WHAT TO PRODUCE ▸ In the records that follow, the lines from the one containing "rhombohedral La2IrTe (No." to the one containing "hexagonal RbIn2TlSe4 (No.", inclusive, are to be given again exactly.

DATA FOR THE TASK ▸
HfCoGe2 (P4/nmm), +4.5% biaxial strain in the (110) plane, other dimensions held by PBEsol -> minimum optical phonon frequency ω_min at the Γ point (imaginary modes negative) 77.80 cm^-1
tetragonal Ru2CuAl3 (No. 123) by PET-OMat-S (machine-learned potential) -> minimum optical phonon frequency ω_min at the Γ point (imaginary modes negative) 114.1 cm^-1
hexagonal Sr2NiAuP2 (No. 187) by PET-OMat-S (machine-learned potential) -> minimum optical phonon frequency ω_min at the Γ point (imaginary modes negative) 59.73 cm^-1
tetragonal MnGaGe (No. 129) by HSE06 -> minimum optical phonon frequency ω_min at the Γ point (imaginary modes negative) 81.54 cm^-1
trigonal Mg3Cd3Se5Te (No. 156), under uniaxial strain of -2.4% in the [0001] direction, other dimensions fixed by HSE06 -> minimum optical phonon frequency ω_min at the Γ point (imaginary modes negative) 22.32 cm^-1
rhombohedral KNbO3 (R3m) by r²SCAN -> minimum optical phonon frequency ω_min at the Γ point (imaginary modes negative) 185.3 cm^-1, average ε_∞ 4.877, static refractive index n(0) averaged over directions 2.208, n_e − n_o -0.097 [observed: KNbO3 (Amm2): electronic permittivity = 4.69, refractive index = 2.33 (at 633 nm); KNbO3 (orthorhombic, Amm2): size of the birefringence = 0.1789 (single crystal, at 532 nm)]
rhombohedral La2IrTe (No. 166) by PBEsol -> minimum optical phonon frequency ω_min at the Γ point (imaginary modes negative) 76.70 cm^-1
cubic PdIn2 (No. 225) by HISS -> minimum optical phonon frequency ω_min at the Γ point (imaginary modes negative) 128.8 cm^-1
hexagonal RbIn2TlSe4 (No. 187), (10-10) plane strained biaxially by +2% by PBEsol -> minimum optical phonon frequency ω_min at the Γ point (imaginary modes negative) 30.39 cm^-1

---

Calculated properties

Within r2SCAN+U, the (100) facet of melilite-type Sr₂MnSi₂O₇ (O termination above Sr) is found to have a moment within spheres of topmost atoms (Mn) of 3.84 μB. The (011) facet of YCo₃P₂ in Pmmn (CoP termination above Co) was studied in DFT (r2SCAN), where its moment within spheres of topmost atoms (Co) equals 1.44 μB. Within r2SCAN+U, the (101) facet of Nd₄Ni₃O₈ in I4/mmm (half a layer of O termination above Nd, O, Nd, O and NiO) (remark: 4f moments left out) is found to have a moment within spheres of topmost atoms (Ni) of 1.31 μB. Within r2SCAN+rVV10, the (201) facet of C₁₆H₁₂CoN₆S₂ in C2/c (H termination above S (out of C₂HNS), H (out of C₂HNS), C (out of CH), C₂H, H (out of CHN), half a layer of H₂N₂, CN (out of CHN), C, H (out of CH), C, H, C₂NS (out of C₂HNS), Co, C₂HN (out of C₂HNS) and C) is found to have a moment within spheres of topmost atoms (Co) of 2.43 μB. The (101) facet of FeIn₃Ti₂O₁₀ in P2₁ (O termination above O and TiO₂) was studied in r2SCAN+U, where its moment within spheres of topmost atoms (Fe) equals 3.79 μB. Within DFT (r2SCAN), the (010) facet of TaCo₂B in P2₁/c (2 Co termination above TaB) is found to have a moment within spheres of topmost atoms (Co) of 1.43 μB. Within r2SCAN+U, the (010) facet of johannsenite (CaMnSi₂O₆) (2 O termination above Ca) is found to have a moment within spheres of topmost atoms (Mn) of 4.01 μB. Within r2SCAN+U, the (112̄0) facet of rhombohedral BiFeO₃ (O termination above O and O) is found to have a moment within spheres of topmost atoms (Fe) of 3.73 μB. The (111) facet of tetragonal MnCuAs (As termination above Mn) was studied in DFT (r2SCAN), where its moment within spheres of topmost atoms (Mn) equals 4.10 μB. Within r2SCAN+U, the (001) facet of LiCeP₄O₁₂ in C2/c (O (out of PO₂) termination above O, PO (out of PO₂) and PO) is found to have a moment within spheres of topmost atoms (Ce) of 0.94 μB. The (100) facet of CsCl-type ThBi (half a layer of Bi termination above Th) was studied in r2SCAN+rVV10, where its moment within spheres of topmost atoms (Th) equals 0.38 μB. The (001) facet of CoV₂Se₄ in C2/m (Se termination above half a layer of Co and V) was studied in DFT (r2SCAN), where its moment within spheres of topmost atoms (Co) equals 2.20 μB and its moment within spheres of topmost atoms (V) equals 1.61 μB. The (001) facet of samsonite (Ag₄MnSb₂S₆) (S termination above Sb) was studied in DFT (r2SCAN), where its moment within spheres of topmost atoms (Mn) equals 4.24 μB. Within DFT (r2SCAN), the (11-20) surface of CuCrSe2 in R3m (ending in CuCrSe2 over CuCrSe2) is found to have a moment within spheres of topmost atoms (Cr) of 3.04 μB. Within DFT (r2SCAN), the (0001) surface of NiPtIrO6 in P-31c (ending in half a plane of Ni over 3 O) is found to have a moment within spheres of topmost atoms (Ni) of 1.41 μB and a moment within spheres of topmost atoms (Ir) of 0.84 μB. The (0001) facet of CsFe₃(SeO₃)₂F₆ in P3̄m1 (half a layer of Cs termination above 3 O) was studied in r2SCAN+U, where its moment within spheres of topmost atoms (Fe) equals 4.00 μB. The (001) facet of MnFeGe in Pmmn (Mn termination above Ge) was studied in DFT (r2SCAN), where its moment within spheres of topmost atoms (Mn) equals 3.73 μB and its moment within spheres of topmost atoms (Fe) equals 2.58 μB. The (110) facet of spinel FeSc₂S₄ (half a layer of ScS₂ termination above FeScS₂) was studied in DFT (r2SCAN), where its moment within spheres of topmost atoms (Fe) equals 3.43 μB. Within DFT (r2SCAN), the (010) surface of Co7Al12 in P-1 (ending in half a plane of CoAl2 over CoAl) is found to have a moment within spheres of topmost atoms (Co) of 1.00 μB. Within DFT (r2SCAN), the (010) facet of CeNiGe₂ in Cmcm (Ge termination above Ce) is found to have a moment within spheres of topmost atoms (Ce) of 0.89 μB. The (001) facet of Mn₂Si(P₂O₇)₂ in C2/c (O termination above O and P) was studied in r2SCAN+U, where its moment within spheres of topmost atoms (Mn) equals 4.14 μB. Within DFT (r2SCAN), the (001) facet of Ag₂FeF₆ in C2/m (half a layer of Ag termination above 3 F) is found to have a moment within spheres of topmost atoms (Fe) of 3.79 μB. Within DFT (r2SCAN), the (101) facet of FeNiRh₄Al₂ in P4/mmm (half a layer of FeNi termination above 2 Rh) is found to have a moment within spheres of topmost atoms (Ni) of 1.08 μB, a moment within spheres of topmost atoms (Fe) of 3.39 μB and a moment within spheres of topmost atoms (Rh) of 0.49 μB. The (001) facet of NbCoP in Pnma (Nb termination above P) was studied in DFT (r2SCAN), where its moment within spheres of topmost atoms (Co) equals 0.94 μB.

* * *

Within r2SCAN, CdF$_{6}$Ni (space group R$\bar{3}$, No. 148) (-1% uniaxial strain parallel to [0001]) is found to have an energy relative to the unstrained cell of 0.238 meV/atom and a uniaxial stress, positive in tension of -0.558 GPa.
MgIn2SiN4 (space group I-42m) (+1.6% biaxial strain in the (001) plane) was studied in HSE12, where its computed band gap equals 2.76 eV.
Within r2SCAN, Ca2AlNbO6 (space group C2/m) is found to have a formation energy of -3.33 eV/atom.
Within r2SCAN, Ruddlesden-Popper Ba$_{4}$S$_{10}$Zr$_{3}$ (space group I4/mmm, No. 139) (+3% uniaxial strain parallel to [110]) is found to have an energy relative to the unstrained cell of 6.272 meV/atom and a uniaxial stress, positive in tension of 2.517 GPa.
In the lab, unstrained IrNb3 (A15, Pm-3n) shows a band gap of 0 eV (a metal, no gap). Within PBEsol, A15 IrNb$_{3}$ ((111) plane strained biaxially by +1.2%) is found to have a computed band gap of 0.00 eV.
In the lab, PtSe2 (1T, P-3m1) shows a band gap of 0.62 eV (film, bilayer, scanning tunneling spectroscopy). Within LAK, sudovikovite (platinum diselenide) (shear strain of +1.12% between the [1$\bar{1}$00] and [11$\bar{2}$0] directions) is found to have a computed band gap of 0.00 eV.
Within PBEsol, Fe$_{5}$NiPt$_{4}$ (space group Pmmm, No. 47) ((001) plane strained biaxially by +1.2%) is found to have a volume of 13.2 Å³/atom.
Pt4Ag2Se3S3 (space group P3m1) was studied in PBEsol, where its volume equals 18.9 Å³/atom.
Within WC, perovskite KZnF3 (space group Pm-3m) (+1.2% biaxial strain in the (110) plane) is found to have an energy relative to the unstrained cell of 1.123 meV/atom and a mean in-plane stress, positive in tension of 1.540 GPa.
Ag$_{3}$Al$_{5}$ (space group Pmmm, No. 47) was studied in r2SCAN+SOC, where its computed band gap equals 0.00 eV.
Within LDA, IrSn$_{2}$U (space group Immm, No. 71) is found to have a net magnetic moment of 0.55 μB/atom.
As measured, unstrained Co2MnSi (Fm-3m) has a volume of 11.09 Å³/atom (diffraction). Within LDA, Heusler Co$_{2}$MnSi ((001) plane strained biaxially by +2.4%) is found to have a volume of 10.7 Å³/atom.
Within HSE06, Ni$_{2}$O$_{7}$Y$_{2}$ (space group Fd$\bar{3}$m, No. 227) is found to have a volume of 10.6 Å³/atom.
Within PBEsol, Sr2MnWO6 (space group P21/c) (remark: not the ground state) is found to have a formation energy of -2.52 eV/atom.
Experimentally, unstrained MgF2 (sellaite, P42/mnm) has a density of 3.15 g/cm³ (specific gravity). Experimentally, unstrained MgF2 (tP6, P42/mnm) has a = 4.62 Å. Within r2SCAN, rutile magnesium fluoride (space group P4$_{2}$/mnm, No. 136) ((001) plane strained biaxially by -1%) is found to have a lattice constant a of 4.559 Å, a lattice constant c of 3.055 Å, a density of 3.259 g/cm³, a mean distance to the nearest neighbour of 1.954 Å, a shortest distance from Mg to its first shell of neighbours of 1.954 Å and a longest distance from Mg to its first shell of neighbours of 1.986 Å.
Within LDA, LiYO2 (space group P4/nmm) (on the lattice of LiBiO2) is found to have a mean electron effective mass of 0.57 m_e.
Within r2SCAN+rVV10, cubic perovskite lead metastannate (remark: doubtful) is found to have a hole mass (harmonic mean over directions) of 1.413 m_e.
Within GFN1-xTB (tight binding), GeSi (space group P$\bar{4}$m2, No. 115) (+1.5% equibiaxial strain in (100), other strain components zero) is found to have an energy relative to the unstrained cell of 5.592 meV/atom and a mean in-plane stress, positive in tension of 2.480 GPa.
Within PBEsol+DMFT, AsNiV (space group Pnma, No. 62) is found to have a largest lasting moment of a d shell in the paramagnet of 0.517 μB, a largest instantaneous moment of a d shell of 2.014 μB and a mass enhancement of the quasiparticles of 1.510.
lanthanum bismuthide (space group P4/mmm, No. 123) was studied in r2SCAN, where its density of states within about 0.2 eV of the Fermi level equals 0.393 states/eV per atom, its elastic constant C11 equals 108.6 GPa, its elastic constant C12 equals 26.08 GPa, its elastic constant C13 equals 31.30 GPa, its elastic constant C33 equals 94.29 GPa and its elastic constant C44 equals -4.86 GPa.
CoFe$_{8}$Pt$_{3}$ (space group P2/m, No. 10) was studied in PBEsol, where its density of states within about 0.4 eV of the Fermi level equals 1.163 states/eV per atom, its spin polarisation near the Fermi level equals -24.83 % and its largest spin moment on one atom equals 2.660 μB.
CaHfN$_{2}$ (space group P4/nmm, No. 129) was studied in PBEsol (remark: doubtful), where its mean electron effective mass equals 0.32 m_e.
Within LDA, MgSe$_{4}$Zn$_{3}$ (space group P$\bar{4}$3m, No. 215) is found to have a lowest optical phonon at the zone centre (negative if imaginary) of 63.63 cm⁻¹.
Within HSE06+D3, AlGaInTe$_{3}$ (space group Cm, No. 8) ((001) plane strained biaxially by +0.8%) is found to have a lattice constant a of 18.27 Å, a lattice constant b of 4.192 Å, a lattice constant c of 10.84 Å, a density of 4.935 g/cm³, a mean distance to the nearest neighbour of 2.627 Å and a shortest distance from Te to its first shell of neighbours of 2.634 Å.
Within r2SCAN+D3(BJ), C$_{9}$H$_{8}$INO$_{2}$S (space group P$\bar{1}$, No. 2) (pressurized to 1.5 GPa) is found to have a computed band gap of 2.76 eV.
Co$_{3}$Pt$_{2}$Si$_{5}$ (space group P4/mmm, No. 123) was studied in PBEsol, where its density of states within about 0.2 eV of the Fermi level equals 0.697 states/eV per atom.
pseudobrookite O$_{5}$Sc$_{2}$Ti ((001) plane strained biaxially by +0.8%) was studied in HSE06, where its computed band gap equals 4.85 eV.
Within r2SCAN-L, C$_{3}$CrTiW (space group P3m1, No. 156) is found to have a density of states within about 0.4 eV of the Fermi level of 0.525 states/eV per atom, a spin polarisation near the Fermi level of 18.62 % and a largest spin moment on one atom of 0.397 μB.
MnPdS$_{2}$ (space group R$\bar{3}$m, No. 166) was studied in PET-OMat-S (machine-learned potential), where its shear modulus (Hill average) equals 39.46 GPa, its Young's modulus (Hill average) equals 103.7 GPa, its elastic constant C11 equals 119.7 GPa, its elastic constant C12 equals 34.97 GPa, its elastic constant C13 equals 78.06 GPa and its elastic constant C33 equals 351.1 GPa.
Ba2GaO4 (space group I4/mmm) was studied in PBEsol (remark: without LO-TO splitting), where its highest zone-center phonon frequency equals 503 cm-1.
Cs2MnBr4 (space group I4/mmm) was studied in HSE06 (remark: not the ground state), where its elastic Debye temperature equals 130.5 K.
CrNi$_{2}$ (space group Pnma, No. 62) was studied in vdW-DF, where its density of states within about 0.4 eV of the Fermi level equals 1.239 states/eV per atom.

EXERCISE OUTPUT ▸
rhombohedral La2IrTe (No. 166) by PBEsol -> minimum optical phonon frequency ω_min at the Γ point (imaginary modes negative) 76.70 cm^-1
cubic PdIn2 (No. 225) by HISS -> minimum optical phonon frequency ω_min at the Γ point (imaginary modes negative) 128.8 cm^-1
hexagonal RbIn2TlSe4 (No. 187), (10-10) plane strained biaxially by +2% by PBEsol -> minimum optical phonon frequency ω_min at the Γ point (imaginary modes negative) 30.39 cm^-1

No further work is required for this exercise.